KINGSTON, RI—February 4, 2013–Poets, unlike rock stars or musicians, seldom get recognition from large audiences when they recite their poetry. But that changed for Richard Blanco last month. When he read his poem, One Today, at President Barack Obama’s inauguration, he gained instant fame.


Blanco had already built a following at the University of Rhode Island from two earlier visits. Last year he led a series of intensive, three-day poetry workshops at the University’s Ocean State Summer Writing Conference. He will return to the University’s Kingston campus June 21 to deliver a keynote address and participate in other activities during URI’s 2013 writing conference, which runs from June 20 to June 22. His address at 4:30 p.m., will be free and open to the public. For updates on the conference go to www.uri.edu/summerwriting/2013


President Obama selected Blanco because “his deeply personal poems are rooted in the idea of what it means to be an American,” inaugural committee’s spokeswoman Addie Whisenant told The New York Times.


Peter Covino, associated professor of English and creative writing at URI, directs the writing conference. Covino is also a poet and author of three poetry collections including his most recent book, The Right Place to Jump, which was recently featured on NPR and the Huffington Post.


“Richard Blanco is one of the kindest, most compassionate, and thoughtful people I’ve ever met,” said Covino who was interviewed about Blanco and his work by President’s Obama’s Press Office and The New York TImes. “He’s also a careful and attentive listener. We’ve invited him twice, once as a featured guest as part of our summer writing conference and another time to present for the English Department’s Read/Write Guest Writer and Scholars Series. Everyone who has met Richard in these settings has raved about his dedication, his reading and his presentations.”


As the fifth inaugural poet in this nation’s history, Blanco joins the literary ranks of Robert Frost and Maya Angelou. At 44, he is the youngest poet, the first Latino, and the first openly gay poet.


He was born in Spain to Cuban parents who fled the Castro regime. Forty-five days later, his parents emigrated once more and settled in Miami where he was raised and educated. He became a civil engineer at his family’s urging and also pursued poetry. His work explores the universal themes of yearnings and negotiation of cultural identity.


His inaugural poem, One Today, pays homage to the American experience. While noting the vast differences of American work, landscape, language, and cultures, he sees the country as the United States. One sun rose on us today…

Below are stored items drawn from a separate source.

Estimates, from a fitted model

ML-estimated thermal conductivity [W/(m K)]:
Te<sub>0.81</sub>Se<sub>0.19</sub>: 1.27
PrOBiS2: 1.80
KY0.42Lu0.58F4: 2.65
Mg<sub>2</sub>Sn<sub>0.72</sub>Si<sub>0.28</sub>: 3.87
KMg<sub>0.03</sub>Zn<sub>0.97</sub>F<sub>3</sub>: 5.2
AlPS<sub>3</sub>: 3.06
Mg4In4Sb2Se13: 0.73
Tm<sub>2</sub>BaTl<sub>2</sub>Cr<sub>2</sub>Se<sub>8</sub>: 0.67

Values estimated by a neural network for materials that may not exist (not simulated directly)

According to ML-r²SCAN, ThNi$_{3}$Si$_{2}$ (No. 12) has an imaginary dielectric function ε$_{2}$ (interband only) at 0.5 eV of 83.

At the ML-r²SCAN level, RhAu$_{6}$Zn$_{5}$ (No. 65) shows an imaginary dielectric function ε$_{2}$ (interband only) at 0.5 eV of 108.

Values estimated by a neural network (not simulated directly):

[ML-r²SCAN+rVV10] TiIn2Ag4Bi2Te6 [C2/c]: vibrational contribution to the free energy at 1000 K = -567 meV atom⁻¹
[ML-r²SCAN+rVV10] iridium triiodide (IrI3) [C2/m, monoclinic]: vibrational contribution to the free energy at 1000 K = -505 meV atom⁻¹
[ML-DFT (r2SCAN)] Al11Mn4 [P-1, triclinic]: vibrational contribution to the free energy at 1000 K = -271 meV atom⁻¹
[ML-r²SCAN+U] spinel calcium chromite: vibrational contribution to the free energy at 1000 K = -174 meV atom⁻¹
[ML-DFT (r2SCAN)] thulium pentaphosphide (TmP5) [P21/m, monoclinic]: vibrational contribution to the free energy at 1000 K = -285 meV atom⁻¹
[ML-r²SCAN+U] AlMn2ZnO6 [P1, triclinic]: vibrational contribution to the free energy at 1000 K = -170 meV atom⁻¹
[ML-r²SCAN+U] Cr2VO7P [Cm, monoclinic]: vibrational contribution to the free energy at 1000 K = -163 meV atom⁻¹
[ML-DFT (r2SCAN)] LiFe3 [Pm-3n, cubic]: vibrational contribution to the free energy at 1000 K = -301 meV atom⁻¹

Surrogate-model predictions for materials that may not exist (not first-principles results):

Be3SeS2 [Cmc21], N on S's site
functional: an ML model of the study of a defect (r2SCAN, against HSE06's band edges, with one trapped carrier's self-interaction removed)
remark: further charges may be stable
defect formation energy E_f (E_F at midgap, most favorable chemical potentials): 0.84 eV

Mg2Ge3O8 [C2/m, No. 12], N_O center, at the chemical potential limit most favorable to the defect
functional: ML-r2SCAN with HSE06 band edges
remark: further charges may be stable
E_form (E_F at midgap): 2.81 eV

IrCa3NaO6 [R-3c, No. 167], O_i center, at the chemical potential limit most favorable to the defect
functional: ML-r2SCAN with HSE06 band edges
remark: further charges may be stable
E_form (E_F at midgap): 2.00 eV

Cu2SrSiSeS3 [I-42m], Pr on Sr's site, in the growth that favours it most
functional: ML-r2SCAN with HSE06 band edges
remark: further charges may be stable
E_form (E_F at midgap): 1.11 eV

Surrogate-model predictions for materials that may not exist (not first-principles results).

ML-r2SCAN predicts that Fe2PdAl (space group F-43m) has an elastic tensor component C44 of 112.6 GPa.

ML-r2SCAN predicts that GaIn7Ir5MnPt2 (space group P4/mmm) has an elastic tensor component C44 of 68.0 GPa.

ML-r2SCAN gives As3CuLuP15Y20 (space group R-3m) an elastic tensor component C44 of 65.7 GPa.

ML-r2SCAN predicts that Al2CuSiSr (space group I4mm) has an elastic tensor component C44 of 65.8 GPa.

ML-r2SCAN predicts that Co6Fe3In6Ir3OsTi9 (space group P-4m2) has an elastic tensor component C44 of 98.8 GPa.

ML-r2SCAN predicts that Ir2PtSiSr (space group P4/nmm) has an elastic tensor component C44 of 67.3 GPa.

ML-r²SCAN+rVV10 gives BiS2Sc4 (space group C2/m) an elastic tensor component C44 of 42.5 GPa.

ML-r2SCAN gives CCeGe3Mn2Ti3 (space group Pm) an elastic tensor component C44 of 83.7 GPa.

amorphous Si₀.₅₃Zr₀.₃Mg₀.₁₇O₁.₂₉N₀.₃₆; ML-r2SCAN+rVV10 (remark: a learned potential made the glass); mass density: 3.60 g/cm³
{"formula": "YTeF", "sg": "P4/nmm", "case": "interstitial yttrium, growth conditions most conducive to defect formation", "xc": "ML-r²SCAN with HSE06 band edges", "remark": "further charges may be stable", "formation energy with the Fermi level at midgap [eV]": 3.83}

| crystal | symmetry | system | method | remark | result |
|---|---|---|---|---|---|
| BGaBi$_2$ | I$\bar{4}$2d, No. 122 | (101) surface plane | ML-GGA-PBEsol | - | surface energy 0.57 J m⁻² |
| amorphous Si$_{0.71}$Mg$_{0.29}$O$_{1.002}$N$_{0.472}$ | - | - | ML-r²SCAN | a learned potential made the glass | ε(0) 7.31 |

Neural-network predictions for real and hypothetical materials (not calculations)

Formula & Functional & Density [g/cc] \\
\hline
amorphous Si$_{0.51}$Al$_{0.49}$O$_{1.03}$N$_{0.48}$ & an ML model of a learned potential & 2.78 \\
amorphous Te$_{69}$Si$_{23}$Ge$_{8}$ & an ML model of a learned potential & 4.55 \\
amorphous S$_{49}$Ge$_{30}$Se$_{13}$As$_{8}$ & an ML model of a learned potential & 3.09 \\
amorphous SiO$_{2}$-TiO$_{2}$-Ta$_{2}$O$_{5}$ (molar ratio 83.3:12.5:4.2) & an ML model of a learned potential & 2.66 \\
amorphous Te$_{33}$As$_{30}$Se$_{30}$Sb$_{7}$ & an ML model of a learned potential & 5.01 \\
amorphous Te$_{82}$Ge$_{13}$S$_{5}$ & an ML model of a learned potential & 5.41 \\
amorphous As$_{55}$Te$_{27}$Sb$_{14}$Si$_{4}$ & an ML model of a learned potential & 5.24 \\
amorphous Mg49Ta26As22Ti3 oxide & an ML model of a learned potential & 4.92 \\
amorphous La$_{2}$O$_{3}$-Y$_{2}$O$_{3}$-SiO$_{2}$ (molar ratio 42.7:28.2:29.1) & an ML model of a learned potential & 5.32 \\
amorphous Si$_{0.67}$Ta$_{0.33}$O$_{1.74}$N$_{0.28}$ & an ML model of a learned potential & 4.00 \\
amorphous SiO$_{2}$-MgO-Sc$_{2}$O$_{3}$ (molar ratio 72.2:24.7:3.1) & an ML model of a learned potential & 2.43 \\
amorphous SiO$_{2}$-Al$_{2}$O$_{3}$-Y$_{2}$O$_{3}$ (molar ratio 67.5:31.1:1.3) & an ML model of a learned potential & 2.51 \\
amorphous Al$_{2}$O$_{3}$-SiO$_{2}$-MgO (molar ratio 36.1:42.2:21.8) & an ML model of a learned potential & 2.66 \\
amorphous SrO-Al$_{2}$O$_{3}$-HfO$_{2}$ (molar ratio 59.6:17:23.4) & an ML model of a learned potential & 4.55 \\
amorphous Y53As37Sr10 oxide & an ML model of a learned potential & 4.64 \\
amorphous Te6Ga6Si5Ge83 & an ML model of a learned potential & 4.87 \\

In an essay he wrote for CNN days before the inaugural, Blanco said, in part: The most powerful quality of our country is that each day is full of a million possibilities: We are a country of fierce individualism, which invites me to shape my life as I see fit. As I reflect on this, I see how the American story is in many ways my story — a country still trying to negotiate its own identity, caught between the paradise of its founding ideals and the realities of its history, trying to figure it out, trying to “become” even today — the word “hope” as fresh on our tongues as it ever was. Regardless of my cultural, socioeconomic background and my sexuality, I have been given a place at the table, or more precisely, at the podium, because that is America.